Sting credits Karamazov for doing more than bringing him songs. The rocker says that Karamazov inspired him to play the lute, and in fact several duets appear on the album, "with Edin's indulgence."
"I play the difficult parts," Sting says with a laugh. "A lie. That was fun to do that. Also, to learn the lute is to understand the songs at a different level than just being a singer. You play the harmony, you understand it. It becomes part of the song. So that's an important part of the process.
"But as a guitar player, I had to reconfigure a lot of my - you know - synapses. The normal things I just fall into don't work any more. So in a way it's a recreative kind of chaos that this thing has caused, and I've immersed myself in it for a year or 18 months now, and I'm feeling very much obsessed with it."
Sting also sings four-part harmony on some of the songs.
"I just thought the album needed another color than just voice and lute to make it sustain interest. I don't think we overused it. It's not like a barbershop quartet. It was fun. I do that in pop records. That's what I like to do: I sing harmony, be my own choir."
Dowland wrote all those parts, he says. "And he wrote them in a very special way. On one page he would have the bass part facing this way, the tenor part facing that way, the altos here and so on, so you could get round a table and read a song. It was a very good invention."
What turned Sting's experiment with old songs into a workable project, he said, was finding a long, rambling letter Dowland wrote to Sir Robert Cecil, Queen Elizabeth I's powerful secretary of state. Dowland was petitioning Cecil for a job in the Protestant court and trying to prove his loyalty to the crown. As it turned out, though, he was unsuccessful, and he believed the reason he didn't get the job was because he had converted to Catholicism.
Sting reads excerpts of Dowland's letter between songs on the album. "The letter provided a context which not only told about Dowland's life, his history, but the politics of the time, the mood, the social stuff that was going on," he says. "So in a way it was an ideal context to present a kind of radio play for his music, like a soundtrack to a movie.
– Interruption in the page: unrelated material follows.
{"formula": "orthorhombic Ca4GaSb", "sg": "Pnma, orthorhombic", "xc": "r2SCAN", "Ca–Ga nearest-neighbor distance [angstrom]": 3.03, "Ca–Sb nearest-neighbor distance [angstrom]": 3.11}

Within GGA-PBEsol, the coincidence interface of Rh(111) with Si-terminated 3C-SiC(111) (lattices matched 4:3 by surface cells, in-plane rotation 30°, SiC lattice strained to fit by 0.7% and 0.7%) (remark: not checked against measurements; an idealized interface) is found to have a work of separation for cleavage within the Rh, with its interfacial layer left attached of 4.29 J/m^2.
the coherent interface of Rh(111) with Ru(0001) (matched at 1:1 surface cells, rotated by 0°, Ru strained by -0.6% and -0.6%) was studied in r2SCAN meta-GGA (remark: not checked against measurements; an idealized interface), where its work of separation for cleavage within the Rh, with its interfacial layer left attached equals 4.34 J/m^2.
the coincidence interface of Rh(111) with Ti(0001) (matched at 16:13 surface cells, rotated by 13.9°, Ti strained by 1.6% and 1.6%) was studied in r2SCAN meta-GGA (remark: not checked against measurements; an idealized interface), where its work of separation for cleavage within the Rh, with its interfacial layer left attached equals 3.25 J/m^2.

"I think he was a difficult man, living in a very difficult time and navigating his work with this incredible political situation and the danger of it, which is why I included the letter. I thought a lot of people will come to this record who never heard a 16th century song before, so how do you help them? That's the clincher to me. When we got his letter on tape, I thought, this is now a record. Up to that point, I really wasn't sure. Now I am."
In making the recording, Sting wanted it "to sound modern. Most ancient music is recorded at a distance," he says. "You're in a chapel or somewhere, and you hear it at a distance, almost 400 years away. We recorded this very close, so you're inside the lute, my voice is inside your head. There's an intimacy and a sensuality about that that I thought we could offer that hasn't been done before in this music."
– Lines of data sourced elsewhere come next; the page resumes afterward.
Simulation summary

C17H14O3S (P-1, no. 2) by DFT-HSE06 -> theoretical least direct gap 3.86 eV, theoretical band gap with spin-orbit coupling 3.80 eV
Na2Si3P3 (C2/m) by DFT-HSE06 -> theoretical least direct gap 2.02 eV, theoretical band gap with spin-orbit coupling 1.85 eV
PaUO5 (C2/c, no. 15) by DFT-HSE06 -> theoretical least direct gap 3.55 eV
CsNa2CuO2 (I4/mmm) by DFT-HSE06 -> theoretical least direct gap 3.83 eV, theoretical band gap with spin-orbit coupling 3.50 eV
vanadium(III) oxyfluoride (P2/m, no. 10) by DFT-HSE06 -> theoretical least direct gap 2.21 eV
KTa3O6(TeO3)2 (Pbcm) by DFT-HSE06 -> theoretical least direct gap 4.50 eV, theoretical band gap with spin-orbit coupling 4.33 eV, theoretical least direct gap with spin-orbit coupling 4.49 eV
C6H8Cu2I2N2 (P-1) by r²SCAN+rVV10 -> theoretical least direct gap 1.86 eV, theoretical band gap with spin-orbit coupling 1.77 eV
LiAc2IrO6 (R-3, no. 148) by DFT-HSE06 -> theoretical least direct gap 1.35 eV
Na2GaF5 (Cmcm, no. 63) by DFT-HSE06 -> theoretical least direct gap 8.08 eV, theoretical band gap with spin-orbit coupling 8.08 eV
PbCrIO6 (P312, no. 149) by DFT-r2SCAN -> theoretical least direct gap 2.02 eV, theoretical band gap with spin-orbit coupling 1.73 eV
RaSrBiI (R3m, no. 160) by DFT-HSE06 -> theoretical least direct gap 1.50 eV, theoretical band gap with spin-orbit coupling 0.99 eV, theoretical least direct gap with spin-orbit coupling 0.99 eV
Sr2PtO4 (I4_1/acd, no. 142) by DFT-HSE06 -> theoretical least direct gap 2.05 eV, theoretical band gap with spin-orbit coupling 1.89 eV, theoretical least direct gap with spin-orbit coupling 1.89 eV
K3NaVCl6 (R-3c, no. 167) by DFT-HSE06 -> theoretical least direct gap 4.48 eV
Fr2SbCl5 (I4mm, no. 107) by DFT-HSE06 -> theoretical least direct gap 4.35 eV, theoretical band gap with spin-orbit coupling 3.92 eV, theoretical least direct gap with spin-orbit coupling 4.30 eV
cubic perovskite caesium calcium bromide by DFT-HSE06 -> theoretical least direct gap 5.97 eV, theoretical band gap with spin-orbit coupling 5.62 eV
CsRb2TiF7 (P4/mbm) by DFT-HSE06 -> theoretical least direct gap 5.02 eV, theoretical band gap with spin-orbit coupling 5.01 eV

Is he concerned about reactions from the classical music world?
"So far, touch wood, the response from classical reviewers and scholars who we've contacted has been very encouraging," he says. "But I'm a little wary. There might be some turf war round the corner. People might think, 'Oh, what business does Sting have doing this music? It's our music.' It's not. I think I belong to a long tradition, a longer tradition than rock 'n' and roll. I'm a singer-songwriter. I'm English. With respect, I have every right to attempt some things."
Sting also is happy to plug the record on "Studio 60."
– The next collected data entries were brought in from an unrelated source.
At the DFT (r2SCAN) level, monoclinic Si4Sr3Zn2 (C2/m) shows a nearest neighbours (Zn–Si) of 2.40 Å, a nearest neighbours (Sr–Zn) of 3.29 Å and a nearest neighbours (Sr–Si) of 3.31 Å.
According to DFT (r2SCAN), tetragonal NbPt12Sc3 (P4/mmm) has a field gradient Vzz (Nb) of -0.70 ×10²¹ V/m², a field gradient's asymmetry (Nb) of 0.00, a quadrupole coupling size (Nb) of 5.41 MHz and a highest NQR line (Nb) of 0.901 MHz.
According to DFT (r2SCAN), CaGa2SiO6 (C2/c) has a quadrupole coupling size (Ga) of 38.5 MHz, a highest NQR line (Ga) of 20.8 MHz, a field gradient Vzz (Si) of 1.26 ×10²¹ V/m² and a field gradient's asymmetry (Si) of 0.61.
At the DFT (r2SCAN) level, the 119Sn Mössbauer effect in monoclinic Ca2Sn2Zn (C2/m) shows a mean isomer shift against CaSnO3 or SnO2 of 1.90 mm/s.
According to r²SCAN shifted to the HSE06 gap, monoclinic AlCa2NbO6 (C2/m) has an onset of direct absorption at 1 per μm of 5.18 eV, a computed onset above band gap of 0.37 eV, an onset of direct absorption at 10 per μm of 5.42 eV, a direct absorption at 589 nm of 0.00 per μm and an efficiency of an ideal solar cell 0.5 μm thick by direct absorption of 0.0 %.
According to DFT (r2SCAN), BaSrZn2 (P4/mmm) has an energy of formation of -0.1 eV/atom.
At the r²SCAN+U level, triclinic Fe2MgO8P2 (P1) shows a volume of 11 Å³/atom.
According to GW (G0W0@r²SCAN), KPrTe4 (P4/nbm) (remark: 4f levels left out) has a computed band gap of 1.1 eV.
According to DFT (r2SCAN), triclinic Ba5Hf2N6 (P-1) has a mean Bader charge (Ba) of 1.34 e, a mean Bader charge (Hf) of 2.15 e and a mean Bader charge (N) of -1.83 e.
According to hybrid DFT (HSE06), Li3MnSiO4(CO3) (P21/m) has a computed least direct gap of 3.55 eV.
At the DFT (r2SCAN) level, tetragonal Al5CaIr (P4/mmm) shows an elastic constant (C11) of 204 GPa, an elastic constant (C12) of 28.5 GPa, an elastic constant (C13) of 52.1 GPa, an elastic constant (C33) of 160 GPa, an elastic constant (C44) of 80.9 GPa and an elastic constant (C66) of 46.5 GPa.
At the DFT (r2SCAN) level, ZrPd5Ga2 (I4/mmm) shows a permittivity at 633 nm (ε1) of 14 and a permittivity at 633 nm (ε2) of 24.
According to hybrid DFT (HSE06), orthorhombic La2Sn3Zn3 (Pmmm) has a computed band gap of 0.0 eV.
At the DFT (r2SCAN) level, Ti4Pd3Pt (Pmmm) shows a plasma frequency of 4.94 eV, a rms Fermi velocity of 3.64 ×10⁵ m/s, a resistivity times mean free path of 7.89 ×10⁻¹⁶ Ω m², a lowest plasma frequency of 4.47 eV, a highest plasma frequency of 5.35 eV and a resistivity times mean free path along best axis of 6.60 ×10⁻¹⁶ Ω m².
According to DFT (r2SCAN), rhombohedral EuF6Na3 (R-3) has a distance to the next valence band of its spin of 0.00 eV and a distance to the valence top of the other spin of 1.87 eV.
According to DFT (r2SCAN), Y8PtAg2 (C2/m) has a computed band gap of 0.0 eV.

"It's interesting, this record has the opportunity to be heard in places that you normally wouldn't hear an ancient music record," he says. "And the absurdity of doing it on a show like this really tickles me, in a way, this show about modern media and us singing 16th century songs. I think it's fantastic. People will hear this stuff and they may like it. It may rekindle an interest in Dowland and that type of music. It's neglected, largely, and it should be heard."